Wednesday, November 13, 2013

What does a 142 million dollar painting look like?


I love art. Beautiful paintings, sculptures, great books, and fine music add immeasurably to life. Sometimes, just being in the presence of something artistic makes the world seem less dangerous somehow. Art has the power to transform us, to reorient our perspective. So, I love art. Yet, sometimes, I don’t get art.
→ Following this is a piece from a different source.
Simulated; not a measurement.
{"formula": "Tl5Br4F", "space_group": "I4/mmm", "property": "effective masses", "method": {"name": "r²SCAN+rVV10 without spin–orbit coupling or phonons, as the bare bands' conductivity masses, averaged over each edge's carriers at 300 K", "program": "The DFT code and BoltzTraP2 26.3.1", "known_error": "Without spin–orbit coupling, masses in compounds of Tl, Pb, Bi, Po or At can be far off, and in our tests on two lead chalcogenides were about four times the measured ones or more."}, "notes": ["A carrier's mass is the harmonic mean over directions.", "The distance to the next band is the least at one k-point, among the states within 0.1 eV of the edge.", "Spin–orbit coupling on its heavy atoms can change the masses markedly.", "Coordinates of k are in the reciprocal axes of the conventional cell.", "The remaining notes are on the crystal's structure and ground state.", "Without spin–orbit coupling, the gap in r²SCAN+rVV10 of a halide of Tl or Pb is typically about 10% too narrow.", "With spin–orbit coupling a gap in r²SCAN+rVV10 is usually too narrow, so it needn't be nearer the real one than the gap without."], "values": {"electron_mass_mₑ": 1.4, "electron_masses_by_direction_mₑ": {"in the ab plane": 0.97, "along c": 10}, "electron_density_of_states_mass_mₑ": 4.1, "effective_density_of_conduction_states_at_300_K_per_cm3": 2.1e+20, "conduction_bottom_at": "zone-boundary point k = (0.5, 0, 0.5)", "distance_to_the_next_conduction_band_eV": 0.46, "hole_mass_mₑ": 0.75, "hole_masses_by_direction_mₑ": {"in the ab plane": 0.51, "along c": 17}, "hole_density_of_states_mass_mₑ": 1.8, "effective_density_of_valence_states_at_300_K_per_cm3": 6.3e+19, "valence_top_at": "zone-boundary point k = (0.5, 0, 0.5)", "distance_to_the_next_valence_band_eV": 0.12}, "structure": {"cell": {"a": 4.527, "c": 31.713}, "sites": [["Tl", "2a", 0, 0, 0], ["Tl", "4e", 0, 0, 0.2037], ["Tl", "4e", 0, 0, 0.4165], ["Br", "4e", 0, 0, 0.1015], ["Br", "4e", 0, 0, 0.3122], ["F", "2b", 0, 0, 0.5]], "relaxed_in": "r²SCAN+rVV10", "starting_structure": "a calculated one from the Alexandria database"}, "ground_state": {"method": "r²SCAN+rVV10", "program": "dft", "energy_above_hull_meV_per_atom": 91, "magnetic_order": "none"}, "run_times": {"this_property": ["r²SCAN+rVV10 single point with band energies, 2 runs (10 atoms, 25 k-points): 7 s (bands at 1 k-point) and 13 s (bands at 30 k-points) on 4 vCPUs (Intel Xeon).", "r²SCAN+rVV10 single point with band energies, 4 runs (10 atoms, 25 k-points): from 9 s (bands at 167 k-points) to 24 s (bands at 320 k-points) on 16 vCPUs (Intel Xeon), summing to 60 s.", "BoltzTraP2, band interpolation and Boltzmann transport (10 atoms, 4 bands, 282 irreducible k-points): 4 s on 4 vCPUs (AMD EPYC).", "Together these used 18 vCPU-minutes."]}}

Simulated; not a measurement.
{"material": "Pbam Ca₂SnO₄(010) on R-3m NaLuS₂(0001)", "family": "junctions of semiconductors and insulators", "design": {"substrate": "NaLuS2", "film": "Ca2SnO4", "fit": 1}, "method": "One abrupt interface between two stoichiometric slabs in vacuum, at 0 K, with the film strained to the substrate. Indices are on the axes of each space group's standard setting. Each crystal was relaxed beforehand in r²SCAN+rVV10 in VASP. The learned potential PET-MAD ranked its faces and endings, and with D3 chose the arrangement, and but for magnetic metals and some other magnets set the film's thinning and inner displacements and each slab's far face, which DFT holds as they are. r²SCAN+rVV10 in our DFT code (PAW, 480 eV, dipole correction) relaxed up to 6 Å on each side of the interface, and the same atoms of each slab alone, for up to three pairs of endings. The values are those of the pair with the highest work of separation less the cost of its two cuts, which is the potential's less what the bare slabs gain in DFT. Band edges are those of the unstrained bulk crystals in HSE06, plus any spin–orbit shift from r²SCAN in VASP, lined up by the atoms' potentials in each slab's middle, and followed to the interface along any field there.", "check_against_measurements": {"summary": "The valence offsets were compared with published measurements on 103 pairs, whatever face was measured, and the conduction offsets on 40, many of them derived from measured gaps. They were 0.91 and 0.93 eV off (root mean square). Half of the valence offsets were within 0.38 eV, but 19 missed by over 1 eV, and the worst by 3.9 eV. Sorted afterwards, those with a face that is said to be made neutral by a partly filled plane, or with a warning of a field, did no better than predicting no change, and those with a gap of over 6 eV were about 1.2 eV off. The work and the dipole are unchecked. About a fifth of the library was added after this comparison: most of its magnets, ordered alloys and semimetals, every crystal of over 24 atoms, and those with Pr, Nd or a noble gas.", "properties": {"valence offset": {"bar": "missed, with a mean error in a change of 0.92 eV, against a bar of 0.35 and 1.76 for predicting no change", "least_change_taken_as_resolved": "0.95 eV"}, "conduction offset": {"bar": "missed, with a mean error in a change of 0.70 eV, against a bar of 0.35 and 1.42 for predicting no change", "least_change_taken_as_resolved": "0.95 eV"}}}, "known_limit": "Where our DFT code holds a lanthanide's 4f shell in the core, it uses pslibrary's PAW files with an added f projector. That projector was set by agreement with VASP, so a repeat in VASP isn't wholly independent.", "warnings": ["The 4f electrons of Lu are held in the core, as for a trivalent atom, by pslibrary's PAW files with an added f projector that was set by agreement with VASP.", "Nothing tests how far the two crystals would react in time, or whether this interface could be grown. Other faces, endings or oxygen contents can give very different values."], "caution": "Some of these results are doubtful; see the notes after them.", "substrate": {"formula": "NaLuS2", "space_group": "R-3m", "lattice_lengths_A": [3.865, 3.865, 19.616], "face": "(0001)", "cells_in_the_ending": 2, "outer_planes_before_relaxing": "Na, S₂ at 1.8 Å", "on_the_relaxed_bare_face": "each element's outermost atom lies at a depth of 0.0 Å for Na, 1.4 Å for S and 2.9 Å for Lu", "hse06_gap_eV": 3.25, "r2scan_rvv10_gap_without_spin_orbit_coupling_eV": 2.73, "spin_orbit_coupling_included": true, "bare_ionisation_energy_eV": 3.44, "bare_electron_affinity_eV": 0.2}, "film": {"formula": "Ca2SnO4", "space_group": "Pbam", "lattice_lengths_A": [5.748, 9.68, 3.268], "face": "(010)", "cells_in_the_ending": 1, "outer_planes_before_relaxing": "CaO, O at 1.4 Å, Sn at 1.9 Å, O at 2.3 Å", "on_the_relaxed_bare_face": "each element's outermost atom lies at a depth of 0.0 Å for O, 0.2 Å for Ca and 1.7 Å for Sn", "note": "The lattice lengths are the unstrained crystal's, and the bare levels the strained film's.", "hse06_gap_eV": 4.47, "r2scan_rvv10_gap_without_spin_orbit_coupling_eV": 3.46, "spin_orbit_coupling_included": true, "bare_ionisation_energy_eV": 6.02, "bare_electron_affinity_eV": 1.55}, "fit": "4 cells of Ca₂SnO₄(010) on 6 of NaLuS₂(0001), with [101] along [1-100], in 77.6 Å² and 184 atoms; the film is strained by +2.4% and +0.9% in the plane and −1.5% along its normal", "values": {"valence_offset_eV": -1.03, "conduction_offset_eV": 0.2, "work_of_separation_J_per_m2": 1.19, "shortest_distance_across_A": 2.25, "interface_dipole_eV": 1.55, "alignment": "straddling (type I), with the lower conduction edge in NaLuS₂ and the higher valence edge in NaLuS₂"}, "standard_errors": {}, "definitions": {"valence_offset_eV": "The film's valence edge less the substrate's.", "conduction_offset_eV": "The film's conduction edge less the substrate's.", "work_of_separation_J_per_m2": "The energy to part the interface into two relaxed slabs, with the film still strained.", "shortest_distance_across_A": "The shortest distance between an atom of the substrate and one of the film.", "interface_dipole_eV": "How far joining raises the film's levels against the substrate's, from where a common vacuum level puts them."}, "search": ["the learned potential PET-MAD, with D3's dispersion, relaxed 48 placings of 3 pairs of endings, and has a work of separation of 1.30 J/m² for this one", "NaLuS₂(0001) is made neutral by a partly filled outer plane, and ends, before relaxing and in 2 cells of its face, in Na, S₂ at 1.8 Å", "Ca₂SnO₄ ends, before relaxing and in one cell of its face, in CaO, O at 1.4 Å, Sn at 1.9 Å, O at 2.3 Å"], "other_endings": ["in the same DFT with Ca₂SnO₄ ending in O, Sn at 0.5 Å, O at 1.0 Å, CaO at 2.3 Å, which ranks 0.29 J/m² behind: valence offset −1.82 eV, conduction offset −0.59 eV, dipole +2.60 eV and work of separation 1.00 J/m², with a bare ionisation energy of 7.86 eV for Ca₂SnO₄ and O–Na nearest across (its joined cell's furthest atom, of Na, moved 4.04 Å; less sure, for states deep in a bare slab's gap, a rearranged joined cell and a rearranged bare slab)", "in the same DFT with Ca₂SnO₄ ending in CaO, CaO at 1.3 Å, O at 2.6 Å, which ranks 0.32 J/m² behind: valence offset −1.34 eV, conduction offset −0.12 eV, dipole +1.33 eV and work of separation 0.97 J/m², with a bare ionisation energy of 6.11 eV for Ca₂SnO₄ and O–Na nearest across (its joined cell's furthest atom, of Na, moved 3.91 Å; less sure, for states deep in a bare slab's gap, a rearranged joined cell and a rearranged bare slab)"], "bonding": "shortest distance across 2.25 Å (O–Na, the film's atom first); contacts within 1.17 times their covalent radii and 0.7 Å of both atoms' shortest: O–Na 11.6 per nm² at 2.25–2.50 Å, Ca–S 5.2 per nm² at 2.76–3.24 Å, Ca–Na 1.3 per nm² at 2.89 Å", "structure": {"cell_A": [[-5.797, -3.347, 0.0], [5.797, -10.041, 0.0], [0.0, 0.0, 51.2]], "symbols": "Na S S Lu Lu S S Na Na S S Lu Lu S S Na Na S S Lu Lu S S Na Na S S Lu Lu S S Na Na S S Lu Lu S S Na Na S S Lu Lu S S Na Na S S Lu Lu S S Na Na S S Lu Lu S S Na Na S S Lu Lu S S Na O Ca O Sn O Ca O O Ca O Sn O Ca O O Ca O Sn O Ca O O Ca O Sn O Ca O O Ca O Sn O Ca O O Ca O Sn O Ca O O Ca O Sn O Ca O O Ca O Sn O Ca O O Ca O Sn O Ca O O Ca O Sn O Ca O O Ca O Sn O Ca O O Ca O Sn O Ca O O Ca O Sn O Ca O O Ca O Sn O Ca O O Ca O Sn O Ca O O Ca O Sn O Ca O", "substrate_atoms": 72, "positions_from_the_learned_potential_A": [[-0.03, -6.71, 6.53], [-1.94, -7.81, 7.94], [0.0, -4.46, 7.9],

 Yesterday a painting by Francis Bacon sold at auction for $142,000,000. No, this was not a sketch found in an attic belonging to the great English philosopher. This was a three part painting by a dead Irish artist known primarily for being openly and proudly gay at a time when most gay people were neither. The painting was in three frames and depicted a man sitting in what looks like some sort of wired cubicle at various angles. The man’s features are blurred and abstract. It turns out that the subject of the painting was Lucian Freud, a famous and influential painter in his own right, with whom Mr. Bacon had an ongoing relationship. These details are irrelevant. What boggles my mind is the price tag that this particular painting brought. One hundred and forty two million dollars is a lot of money. You could buy 300 Lamborghinis with that kind of money. You could sponsor 350,000 starving South American kids for a year with that kind of money. But some anonymous person thought to spend 142 million on this instead:

 
Now, don’t misunderstand me here. My beef isn’t with the price itself. The proper price for anything is simply what someone is willing to pay, so in this case, since someone was willing to fork it over, this painting was, in fact, worth 142 million. My problem is with the painting itself. This is the part of art that I don’t get. I mean, look at it, just stare at the thing for a few minutes. My eyes see a blurry, disjointed sketch set against a backdrop of nothing. The subject’s face looks like paint that got smeared by a raindrop. But there are a thousand art critics who will extol its brilliance from the rooftops. It’s a bit like the concert I attended this past weekend. The music was divinely performed and beautiful beyond description, except for the headline piece, a brooding discordant thing which featured intentionally sharp, grating chords tied together in a somber funeral dirge pace. My son rolled his eyes at me when I shared this opinion, embarrassed by my Philistine sensitivities. Guilty as charged, I suppose. Life is already full enough of discord and disharmony, why rip it out of music too?

I’m told that Mr. Bacon’s painting fetched the highest price for a painting in history. That’s great news for the art business, but I’m not sure what it says about art. But, what do I know?